:: What the exercise asks ::
Could you restate every line of the data word for word?

:: Source information ::
{"compound": "SnPbSi3Ge5", "space_group": "P1, triclinic", "method": "HSE06@PBE", "calculated band gap [eV]": 0.7}
{"compound": "ordered Sr0.5Ba0.5H2", "space_group": "P4/mmm, tetragonal", "method": "HSEsol", "calculated band gap [eV]": 1.4}
{"compound": "cubic cadmium selenide", "space_group": "F-43m, cubic", "method": "HSE06@PBE", "calculated band gap [eV]": 1.3, "expt.": "band gap 1.7 eV (sphalerite, 300 K, direct)"}
{"compound": "calcium digermanide", "space_group": "P-3m1, trigonal", "system": "(11-20) surface, 14.2-Å-thick slab", "method": "rev-vdW-DF2", "calculated band gap [eV]": 0.0}
{"compound": "yttrium scandium indium nitride YScInN3", "system": "(010)-cut slab, roughly 7 angstroms thick, using the ordered phase's crystallographic axes", "method": "WC", "calculated band gap [eV]": 1.1}
{"compound": "In4AlP3SbAs", "space_group": "Pm, monoclinic", "method": "LDA", "calculated band gap [eV]": 0.0}
{"compound": "Al6As4SbP", "space_group": "Cm", "system": "(010) surface, 18.4 Å film", "method": "HSE06@PBE", "calculated band gap [eV]": 1.5}
{"compound": "InAl5N6", "space_group": "Pm", "method": "HSE06@PBE", "calculated band gap [eV]": 3.4}
{"compound": "lead tin oxide PbSnO2", "space_group": "P4/nmm, tetragonal", "method": "optB86b-vdW", "calculated band gap [eV]": 0.6}
{"compound": "ordered LiCl0.75I0.25", "space_group": "R-3m, rhombohedral", "method": "LDA", "calculated band gap [eV]": 3.2}
{"compound": "Cd3SSe2", "space_group": "R3", "method": "PBEsol", "calculated band gap [eV]": 0.6}
{"compound": "Nowotny–Juza LiCdAs", "system": "(110) surface, 6.7-Å-thick slab", "method": "PBE", "calculated band gap [eV]": 0.5}
{"compound": "tantalum titanium silicide TaTiSi2", "space_group": "Cmmm, orthorhombic", "system": "(100) surface, 8.9-Å-thick slab", "method": "PW91", "calculated band gap [eV]": 0.0}
{"compound": "rutile-type molybdenum dioxide", "system": "(001) surface, 6.7-Å-thick slab", "method": "rVV10", "calculated band gap [eV]": 0.0}
{"compound": "titanium tungsten telluride TiWTe8", "space_group": "P422, tetragonal", "system": "(100) surface, 6.4-Å-thick slab", "method": "PBE", "calculated band gap [eV]": 0.0}
{"compound": "ordered GaTe0.5Se0.5", "space_group": "P3m1, trigonal", "system": "2D sheet, 1L", "method": "PBE+D3(BJ)", "calculated band gap [eV]": 1.3, "expt.": "GaTe0.5Se0.5 (alloy, monoclinic, C2/m): band gap 1.8 eV (nanostructure, photoluminescence)"}
{"compound": "hafnium cobalt nickel silicide HfCoNiSi2", "space_group": "C2/m, monoclinic", "method": "WC", "calculated band gap [eV]": 0.0}
{"compound": "MnRh intermetallic", "system": "(110)-cut slab, approx. thickness 8 Å, Fe instead of the outermost Mn", "method": "PBEsol", "calculated band gap [eV]": 0.0}
{"compound": "ordered AlP0.5As0.5", "space_group": "R3m, rhombohedral", "system": "(11-20) surface, 9.9-Å-thick slab", "method": "HSEsol", "calculated band gap [eV]": 1.5}
{"compound": "Bi3SbTe6", "space_group": "Pm, monoclinic", "system": "2D sheet, 1L", "method": "HSE06@PBE", "calculated band gap [eV]": 1.4}
{"compound": "ordered InAs0.25Sb0.75", "space_group": "Amm2, orthorhombic", "method": "PBEsol", "calculated band gap [eV]": 0.0}
{"compound": "hexagonal cadmium telluride", "method": "PBE0@PBE", "calculated band gap [eV]": 2.1, "expt.": "CdTe (P63mc): band gap 1.47 eV (film, UV-Vis absorption)"}
{"compound": "aluminum indium gallium oxide Al2InGaO6", "space_group": "R3, rhombohedral", "method": "r2SCAN0", "calculated band gap [eV]": 6.1}
{"compound": "WMoSe2Te2", "space_group": "Cm", "system": "sheet, 2 layers", "method": "GLLB-SC", "calculated band gap [eV]": 1.5}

:: Task result ::
{"compound": "SnPbSi3Ge5", "space_group": "P1, triclinic", "method": "HSE06@PBE", "calculated band gap [eV]": 0.7}
{"compound": "ordered Sr0.5Ba0.5H2", "space_group": "P4/mmm, tetragonal", "method": "HSEsol", "calculated band gap [eV]": 1.4}
{"compound": "cubic cadmium selenide", "space_group": "F-43m, cubic", "method": "HSE06@PBE", "calculated band gap [eV]": 1.3, "expt.": "band gap 1.7 eV (sphalerite, 300 K, direct)"}
{"compound": "calcium digermanide", "space_group": "P-3m1, trigonal", "system": "(11-20) surface, 14.2-Å-thick slab", "method": "rev-vdW-DF2", "calculated band gap [eV]": 0.0}
{"compound": "yttrium scandium indium nitride YScInN3", "system": "(010)-cut slab, roughly 7 angstroms thick, using the ordered phase's crystallographic axes", "method": "WC", "calculated band gap [eV]": 1.1}
{"compound": "In4AlP3SbAs", "space_group": "Pm, monoclinic", "method": "LDA", "calculated band gap [eV]": 0.0}
{"compound": "Al6As4SbP", "space_group": "Cm", "system": "(010) surface, 18.4 Å film", "method": "HSE06@PBE", "calculated band gap [eV]": 1.5}
{"compound": "InAl5N6", "space_group": "Pm", "method": "HSE06@PBE", "calculated band gap [eV]": 3.4}
{"compound": "lead tin oxide PbSnO2", "space_group": "P4/nmm, tetragonal", "method": "optB86b-vdW", "calculated band gap [eV]": 0.6}
{"compound": "ordered LiCl0.75I0.25", "space_group": "R-3m, rhombohedral", "method": "LDA", "calculated band gap [eV]": 3.2}
{"compound": "Cd3SSe2", "space_group": "R3", "method": "PBEsol", "calculated band gap [eV]": 0.6}
{"compound": "Nowotny–Juza LiCdAs", "system": "(110) surface, 6.7-Å-thick slab", "method": "PBE", "calculated band gap [eV]": 0.5}
{"compound": "tantalum titanium silicide TaTiSi2", "space_group": "Cmmm, orthorhombic", "system": "(100) surface, 8.9-Å-thick slab", "method": "PW91", "calculated band gap [eV]": 0.0}
{"compound": "rutile-type molybdenum dioxide", "system": "(001) surface, 6.7-Å-thick slab", "method": "rVV10", "calculated band gap [eV]": 0.0}
{"compound": "titanium tungsten telluride TiWTe8", "space_group": "P422, tetragonal", "system": "(100) surface, 6.4-Å-thick slab", "method": "PBE", "calculated band gap [eV]": 0.0}
{"compound": "ordered GaTe0.5Se0.5", "space_group": "P3m1, trigonal", "system": "2D sheet, 1L", "method": "PBE+D3(BJ)", "calculated band gap [eV]": 1.3, "expt.": "GaTe0.5Se0.5 (alloy, monoclinic, C2/m): band gap 1.8 eV (nanostructure, photoluminescence)"}
{"compound": "hafnium cobalt nickel silicide HfCoNiSi2", "space_group": "C2/m, monoclinic", "method": "WC", "calculated band gap [eV]": 0.0}
{"compound": "MnRh intermetallic", "system": "(110)-cut slab, approx. thickness 8 Å, Fe instead of the outermost Mn", "method": "PBEsol", "calculated band gap [eV]": 0.0}
{"compound": "ordered AlP0.5As0.5", "space_group": "R3m, rhombohedral", "system": "(11-20) surface, 9.9-Å-thick slab", "method": "HSEsol", "calculated band gap [eV]": 1.5}
{"compound": "Bi3SbTe6", "space_group": "Pm, monoclinic", "system": "2D sheet, 1L", "method": "HSE06@PBE", "calculated band gap [eV]": 1.4}
{"compound": "ordered InAs0.25Sb0.75", "space_group": "Amm2, orthorhombic", "method": "PBEsol", "calculated band gap [eV]": 0.0}
{"compound": "hexagonal cadmium telluride", "method": "PBE0@PBE", "calculated band gap [eV]": 2.1, "expt.": "CdTe (P63mc): band gap 1.47 eV (film, UV-Vis absorption)"}
{"compound": "aluminum indium gallium oxide Al2InGaO6", "space_group": "R3, rhombohedral", "method": "r2SCAN0", "calculated band gap [eV]": 6.1}
{"compound": "WMoSe2Te2", "space_group": "Cm", "system": "sheet, 2 layers", "method": "GLLB-SC", "calculated band gap [eV]": 1.5}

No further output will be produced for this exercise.